### REQUIRED ACTION:
Scan the entries below for the string "reciprocal" and copy every line where it turns up.

### MATERIAL SUPPLIED:
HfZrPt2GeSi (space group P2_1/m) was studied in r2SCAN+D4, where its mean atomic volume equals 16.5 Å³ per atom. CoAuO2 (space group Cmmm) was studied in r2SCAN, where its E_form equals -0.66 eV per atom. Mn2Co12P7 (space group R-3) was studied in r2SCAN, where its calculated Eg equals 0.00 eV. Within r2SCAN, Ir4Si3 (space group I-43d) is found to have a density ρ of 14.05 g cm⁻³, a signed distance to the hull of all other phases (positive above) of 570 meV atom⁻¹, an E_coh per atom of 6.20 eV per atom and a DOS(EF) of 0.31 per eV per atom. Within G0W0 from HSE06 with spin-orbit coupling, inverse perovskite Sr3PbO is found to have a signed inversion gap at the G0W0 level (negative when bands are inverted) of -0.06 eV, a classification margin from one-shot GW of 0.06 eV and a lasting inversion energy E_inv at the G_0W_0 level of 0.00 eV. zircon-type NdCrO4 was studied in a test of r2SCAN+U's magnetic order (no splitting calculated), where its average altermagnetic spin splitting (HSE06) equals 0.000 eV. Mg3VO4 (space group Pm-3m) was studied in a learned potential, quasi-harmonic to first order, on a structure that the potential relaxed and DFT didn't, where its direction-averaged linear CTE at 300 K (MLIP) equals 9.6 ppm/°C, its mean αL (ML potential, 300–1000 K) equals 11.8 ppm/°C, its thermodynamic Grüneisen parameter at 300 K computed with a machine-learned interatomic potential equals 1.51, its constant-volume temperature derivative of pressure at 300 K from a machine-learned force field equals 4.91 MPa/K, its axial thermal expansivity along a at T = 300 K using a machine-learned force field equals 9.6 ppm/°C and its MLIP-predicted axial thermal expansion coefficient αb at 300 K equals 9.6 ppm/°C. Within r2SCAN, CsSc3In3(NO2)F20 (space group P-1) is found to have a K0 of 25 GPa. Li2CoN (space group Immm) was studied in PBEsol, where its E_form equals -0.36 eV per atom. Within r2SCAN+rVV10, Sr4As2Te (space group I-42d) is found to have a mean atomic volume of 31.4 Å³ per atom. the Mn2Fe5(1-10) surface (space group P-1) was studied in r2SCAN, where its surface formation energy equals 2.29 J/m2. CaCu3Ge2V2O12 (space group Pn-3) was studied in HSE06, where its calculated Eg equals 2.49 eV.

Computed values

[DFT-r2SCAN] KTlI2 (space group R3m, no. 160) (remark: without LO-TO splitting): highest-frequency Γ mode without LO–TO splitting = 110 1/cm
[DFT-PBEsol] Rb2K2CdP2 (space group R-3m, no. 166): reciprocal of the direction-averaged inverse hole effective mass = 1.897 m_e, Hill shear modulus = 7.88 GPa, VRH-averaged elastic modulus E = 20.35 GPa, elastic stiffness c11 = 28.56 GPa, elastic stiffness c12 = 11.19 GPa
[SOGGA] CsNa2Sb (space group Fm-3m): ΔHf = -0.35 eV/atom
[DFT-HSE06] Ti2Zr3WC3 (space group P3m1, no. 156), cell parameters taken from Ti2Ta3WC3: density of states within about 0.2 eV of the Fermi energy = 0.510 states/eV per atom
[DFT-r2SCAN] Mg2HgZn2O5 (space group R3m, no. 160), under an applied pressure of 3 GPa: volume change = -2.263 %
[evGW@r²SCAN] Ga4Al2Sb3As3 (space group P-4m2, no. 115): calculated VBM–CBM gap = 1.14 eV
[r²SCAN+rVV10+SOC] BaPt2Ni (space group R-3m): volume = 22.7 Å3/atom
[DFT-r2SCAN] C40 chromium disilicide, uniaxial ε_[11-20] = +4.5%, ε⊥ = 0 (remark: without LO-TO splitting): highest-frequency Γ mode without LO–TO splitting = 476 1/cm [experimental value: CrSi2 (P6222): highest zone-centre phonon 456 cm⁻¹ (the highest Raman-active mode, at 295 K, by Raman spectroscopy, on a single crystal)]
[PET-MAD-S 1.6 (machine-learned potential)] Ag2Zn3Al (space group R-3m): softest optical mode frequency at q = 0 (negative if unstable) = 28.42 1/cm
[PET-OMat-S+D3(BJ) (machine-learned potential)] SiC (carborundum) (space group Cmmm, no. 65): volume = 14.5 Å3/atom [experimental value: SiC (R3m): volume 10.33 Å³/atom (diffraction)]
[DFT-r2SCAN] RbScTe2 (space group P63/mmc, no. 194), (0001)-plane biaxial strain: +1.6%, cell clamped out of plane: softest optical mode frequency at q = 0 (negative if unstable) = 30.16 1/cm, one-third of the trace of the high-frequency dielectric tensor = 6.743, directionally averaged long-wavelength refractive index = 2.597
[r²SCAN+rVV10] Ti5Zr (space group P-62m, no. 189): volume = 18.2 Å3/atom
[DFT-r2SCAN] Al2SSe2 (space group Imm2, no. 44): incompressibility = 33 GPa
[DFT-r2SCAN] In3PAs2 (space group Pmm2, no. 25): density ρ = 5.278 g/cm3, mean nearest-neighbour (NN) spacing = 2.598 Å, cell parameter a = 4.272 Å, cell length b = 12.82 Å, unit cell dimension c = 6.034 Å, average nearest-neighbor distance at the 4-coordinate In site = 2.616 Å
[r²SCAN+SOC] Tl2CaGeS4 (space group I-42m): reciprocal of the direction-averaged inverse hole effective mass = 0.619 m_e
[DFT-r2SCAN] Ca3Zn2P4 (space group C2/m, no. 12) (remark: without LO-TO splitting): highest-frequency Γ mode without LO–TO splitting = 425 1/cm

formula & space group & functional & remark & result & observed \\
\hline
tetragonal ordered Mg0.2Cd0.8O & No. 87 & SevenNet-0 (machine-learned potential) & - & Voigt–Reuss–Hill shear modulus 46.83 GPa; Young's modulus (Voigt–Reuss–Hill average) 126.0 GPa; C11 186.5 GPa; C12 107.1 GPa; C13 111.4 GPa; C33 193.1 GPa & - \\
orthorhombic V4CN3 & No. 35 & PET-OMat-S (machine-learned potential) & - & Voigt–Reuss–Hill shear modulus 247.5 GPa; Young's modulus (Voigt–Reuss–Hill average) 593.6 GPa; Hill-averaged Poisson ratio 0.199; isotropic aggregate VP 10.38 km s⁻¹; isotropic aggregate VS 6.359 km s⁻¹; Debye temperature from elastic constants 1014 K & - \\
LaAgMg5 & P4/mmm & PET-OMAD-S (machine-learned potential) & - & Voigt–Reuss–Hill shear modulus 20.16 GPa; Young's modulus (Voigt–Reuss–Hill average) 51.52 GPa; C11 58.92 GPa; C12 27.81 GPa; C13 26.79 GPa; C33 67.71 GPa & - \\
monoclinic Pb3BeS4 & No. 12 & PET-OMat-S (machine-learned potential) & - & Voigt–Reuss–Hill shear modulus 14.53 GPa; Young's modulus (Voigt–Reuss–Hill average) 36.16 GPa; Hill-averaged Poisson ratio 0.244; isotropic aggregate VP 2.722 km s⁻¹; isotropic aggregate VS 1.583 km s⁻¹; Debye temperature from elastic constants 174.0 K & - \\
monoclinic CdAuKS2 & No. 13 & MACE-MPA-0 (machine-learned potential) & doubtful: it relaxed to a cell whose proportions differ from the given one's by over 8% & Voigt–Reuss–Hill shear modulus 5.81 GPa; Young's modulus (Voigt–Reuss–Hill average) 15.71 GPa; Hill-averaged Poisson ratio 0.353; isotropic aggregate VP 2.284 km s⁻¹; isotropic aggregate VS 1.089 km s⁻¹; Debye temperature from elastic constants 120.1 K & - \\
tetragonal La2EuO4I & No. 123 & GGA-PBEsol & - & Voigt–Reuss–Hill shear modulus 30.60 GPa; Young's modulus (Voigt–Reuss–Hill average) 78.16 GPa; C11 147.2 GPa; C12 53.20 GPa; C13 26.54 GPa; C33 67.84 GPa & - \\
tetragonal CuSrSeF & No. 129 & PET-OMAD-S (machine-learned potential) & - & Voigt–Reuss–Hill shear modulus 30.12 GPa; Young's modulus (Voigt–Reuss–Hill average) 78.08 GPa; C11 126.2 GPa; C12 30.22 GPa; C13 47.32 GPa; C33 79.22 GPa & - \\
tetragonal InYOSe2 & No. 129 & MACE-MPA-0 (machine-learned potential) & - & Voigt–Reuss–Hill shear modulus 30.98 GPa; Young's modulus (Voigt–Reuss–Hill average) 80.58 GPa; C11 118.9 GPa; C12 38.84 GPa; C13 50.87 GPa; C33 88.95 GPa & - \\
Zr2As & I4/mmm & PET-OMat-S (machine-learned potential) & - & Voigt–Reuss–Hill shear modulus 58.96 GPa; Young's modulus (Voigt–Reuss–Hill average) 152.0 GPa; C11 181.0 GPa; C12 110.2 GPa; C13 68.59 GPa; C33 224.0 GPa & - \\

### SOLUTION FOR THIS EXERCISE:
[DFT-PBEsol] Rb2K2CdP2 (space group R-3m, no. 166): reciprocal of the direction-averaged inverse hole effective mass = 1.897 m_e, Hill shear modulus = 7.88 GPa, VRH-averaged elastic modulus E = 20.35 GPa, elastic stiffness c11 = 28.56 GPa, elastic stiffness c12 = 11.19 GPa
[r²SCAN+SOC] Tl2CaGeS4 (space group I-42m): reciprocal of the direction-averaged inverse hole effective mass = 0.619 m_e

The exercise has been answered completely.